As with Saudi Arabia, Pakistan has been identified by Trump himself as a rival. In his major address in 2017 on his plans for the war, Trump bluntly stated that the Pakistani government was supporting the Islamist militants resisting U.S. forces. “We have been paying Pakistan billions and billions of dollars at the same time they are housing the very terrorists that we are fighting,” he said.
Regardless of these factors, Trump has decided to continue the war. Indeed, just like his predecessors in the Bush and Obama Administrations, Trump has directed a war in which he knows that the opposition is backed by U.S. allies. He has, in other words, helped perpetuate the “endless wars” he claims to oppose.
Offering alternatives, a number of Trump’s political challengers, including Senator Bernie Sanders and Senator Elizabeth Warren, have signed a pledge to end “endless wars.” “We’re not going to invest in never-ending wars,” Sanders has stated. Warren has said, “It’s time to bring our troops home from Afghanistan—starting now.”
Other critics argue that the United States should provide the Afghan people with money and resources to help them begin rebuilding their lives and communities. Writing for the Progressive, peace activist Kathy Kelly has repeatedly called on the United States to pay reparations. “Instead of tolerating endless war in Afghanistan, we need to demand that the United States pay reparations for the suffering and destruction it has already caused,” Kelly insists.
But what the Trump Administration has decided to do is intensify the war. By putting more military pressure on the Taliban, the Administration is trying to force Taliban militants to lay down their arms and join the Afghan government. Even as violence has increased, administration officials have remained convinced that they can create some kind of coalition government in which the U.S.-backed warlords and the Taliban leaders supported by Pakistan and Saudi Arabia work together to rule the country.
Such an outcome is unlikely to bring peace to Afghanistan. Although it could create some kind of temporary truce or long-term stalemate, it would produce a violent and authoritarian regime that would continue to repress the Afghan people. Perhaps the most likely fate of a coalition government in which the United States, Pakistan, and Saudi Arabia remain the kingmakers would be a violent collapse into a civil war between the Taliban and the warlords, similar to what happened during the 1990s.

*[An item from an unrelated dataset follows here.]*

Compound	Space group	Case	Functional	Result
V5BGe3	P63/mcm	-	MGGAC	density of states N(E) averaged over approximately E_F ± 0.4 eV 0.678 states/eV per atom
PtNb2Te6	C2/m, #12	-	BEEF-vdW	density of states N(E) averaged over approximately E_F ± 0.4 eV 0.341 states/eV per atom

What remains clear is that the Afghan people want an end to the fighting. While outside powers such as the United States, Pakistan, Saudi Arabia have spent decades trying to control the country, the Afghan people have suffered the consequences, making them weary of war and eager for peace.
Some Afghans have begun a peace movement, marching through the country and demanding an end to the war. Others have written about their dreams of peace. Over the past several weeks, provincial leaders and religious scholars have all called for peace, building new momentum for a settlement.
As the U.N. Assistance Mission in Afghanistan contends, “Peace remains the best protection for civilians affected by armed conflict.”